SLEDGE JOURNEY OF BRAINARD AND LOCKWOOD

As early as February 19, 1882, Lockwood and Brainard made a dog-sledge trip to one of the depots, deposited the previous autumn, a journey over the foot-ice of twenty miles. On the 29th of February, Lieutenant Lockwood, accompanied by Brainard, four other men, and two dog teams, made an experimental trip to Thank God Harbor preparatory to his proposed grand expedition along the coast to northern Greenland. Visiting the grave of Charles Francis Hall, Lockwood wrote in his journal the following touching tribute:—

“The head-board erected by his comrades, as also the metallic one left by the English, still stands. How mournful to me the scene, made more so by the howling of the winds and the thick atmosphere! It was doubtless best that he died where he did. I have come to regard him as a visionary and an enthusiast, who was indebted more to fortune than to those practical abilities which Kane possessed. Yet he gave his life to the cause, and that must always go far toward redeeming the shortcomings of any man. The concluding lines of the inscription on the English tablet, I think good. ‘To Captain Hall, who sacrificed his life in the advancement of science, November 8, 1871. This tablet has been erected by the British polar expedition of 1875, which followed in his footsteps and profited by his experience.’”

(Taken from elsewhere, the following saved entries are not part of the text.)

DFT results

DFT-LDA run on delafossite YCuO2 (R-3m), Cd substituting for Cu, 1 in 7 (remark: doubtful) finished: total magnetization of the cell = 0.472 μ_B, largest single-site spin moment (m_max) = 0.091 μ_B
PBEsol+D3 run on Ga3AlSe3S (P63mc), Ge substituting for Al, 1 in 6 (remark: doubtful) finished: total magnetization of the cell = 0.162 μ_B, largest single-site spin moment (m_max) = 0.021 μ_B
GAM run on CdNiC2O6 (R-3), platinum substitutional on nickel (Pt_Ni), 1-in-7 replacement finished: total magnetization of the cell = 12 μ_B, largest single-site spin moment (m_max) = 1.576 μ_B
AM05 run on CaV2O6 (C2/m), germanium substitutional on oxygen (Ge_O) (site 3 of 3), 1-in-18 replacement finished: total magnetization of the cell = 4 μ_B
SCAN+rVV10 run on ordered Ga0.875Al0.125As (Cm), neutral arsenic vacancy (V_As) (site 8 of 8), 48-site supercell (remark: doubtful) finished: total magnetization of the cell = 0.375 μ_B, largest single-site spin moment (m_max) = 0.048 μ_B
r²SCAN+D4 run on In3GaAl4N8 (Cm), neutral Al vacancy (site 3 of 4), 32-atom cell finished: total magnetization of the cell = 2.997 μ_B, largest single-site spin moment (m_max) = 0.587 μ_B
DFT-LDA run on Cs3K2AgSb2 (R-3m), cadmium substitutional on silver (Cd_Ag), 1-in-4 replacement (remark: doubtful) finished: total magnetization of the cell = 0.000 μ_B, largest single-site spin moment (m_max) = 0.000 μ_B
GGA-PBEsol run on SrAl4O7 (C2/c), K substituting for Sr, 1 in 4 finished: total magnetization of the cell = 1 μ_B, largest single-site spin moment (m_max) = 0.328 μ_B
SOGGA run on TiWNiCu (P4mm), Zr substituting for Ti, 12.5% Zr finished: total magnetization of the cell = 0.000 μ_B, largest single-site spin moment (m_max) = 0.000 μ_B
GGA-PBEsol run on M-type GdTaO4 (C2/c), sulfur substitutional on oxygen (S_O) (4-fold site), 1-in-16 replacement finished: total magnetization of the cell = 28 μ_B, largest single-site spin moment (m_max) = 6.875 μ_B
LDA+U run on UB2O6, neutral oxygen vacancy (V_O) (next to 1 U) in a sheet, 27-site supercell (remark: doubtful) finished: total magnetization of the cell = 2 μ_B
GGA-PBEsol run on Fe5Rh (P-3m1), neutral rhodium vacancy (V_Rh), 36-site supercell (remark: doubtful) finished: total magnetization of the cell = 79.59 μ_B
GGA-PBEsol run on BaH2O7Cl2 (C2/c), tellurium substitutional on chlorine (Te_Cl), 1-in-4 replacement finished: total magnetization of the cell = 1 μ_B, largest single-site spin moment (m_max) = 0.189 μ_B
optB88-vdW run on Mg3Zn4Se7 (R3m), arsenic substitutional on selenium (As_Se) (site 7 of 7), 1-in-21 replacement (remark: doubtful: the moment doesn't fit the electron count, so bands are partly filled on this k-mesh) finished: total magnetization of the cell = 0.842 μ_B, largest single-site spin moment (m_max) = 0.477 μ_B
HSE run on CrHfCN (P3m1), neutral Hf-on-Cr antisite (site 1 of 3), 48-atom cell finished: total magnetization of the cell = 31.3 μ_B, largest single-site spin moment (m_max) = 2.906 μ_B
r²SCAN run on CsK2CoO2 (I4/mmm), neutral native cesium interstitial (Cs_i), 30-site supercell (remark: doubtful) finished: total magnetization of the cell = 9.007 μ_B
GGA-PBEsol run on CdZnGeO4 (Cm), N substituting for O (site 4 of 8), 6.25% N finished: total magnetization of the cell = 1 μ_B, largest single-site spin moment (m_max) = 0.425 μ_B
r²SCAN run on Ti4RhCo (P4/mmm), neutral cobalt-on-titanium antisite (Co_Ti) (next to 4 Co, 1 Rh and 9 Ti), 24-site supercell (remark: doubtful) finished: total magnetization of the cell = 5.809 μ_B
r²SCAN run on Ca2NiN2 (I4/mmm), indium substitutional on nickel (In_Ni), 1-in-6 replacement (remark: doubtful: the moment doesn't fit the electron count, so bands are partly filled on this k-mesh) finished: total magnetization of the cell = 1.498 μ_B, largest single-site spin moment (m_max) = 1.131 μ_B
DFT-LDA run on In5Al3P3As5 (Pm), neutral arsenic vacancy (V_As) (site 4 of 5), 32-site supercell (remark: doubtful) finished: total magnetization of the cell = 0.061 μ_B, largest single-site spin moment (m_max) = 0.017 μ_B
r²SCAN run on CsRhSe2 (R3m), neutral Cu interstitial, 28-atom cell finished: total magnetization of the cell = 1.001 μ_B, largest single-site spin moment (m_max) = 0.141 μ_B
PBE0 run on LaScNiS3 (P2_1/m), neutral sulfur vacancy (V_S) (6-fold site), 24-site supercell finished: total magnetization of the cell = 0.000 μ_B, largest single-site spin moment (m_max) = 0.013 μ_B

Dr. Pavy, accompanied by Sergeant Rice and Eskimo Jens with a dog-sledge, started March 19, 1882, for the north of Grinnell Land. A supporting sledge under Sergeant Jewell accompanied him as far as Lincoln Bay. On April 1, an unfortunate accident to a sledge runner caused a five days’ delay at Cape Union. Sergeant Rice and Eskimo Jens made a forced march back to Fort Conger and secured a new runner. Storms retarded their advance, but in spite of the rough condition of the ice, all supplies were brought up to Cape Joseph Henry and left there April 20. Two days later a violent storm set in, and after it subsided, the party pushed on toward Cape Hecla. A lane of open water was seen extending from Crozier Island round Cape Hecla. As this channel rapidly increased in width, a retreat was decided on, but to his consternation, before land could be reached, Dr. Pavy found himself adrift on a floe in the Polar Ocean. Fortunately the floe was driven against the land near Cape Henry, and after abandoning all articles not absolutely indispensable, he escaped to the mainland, but was obliged to give up further explorations.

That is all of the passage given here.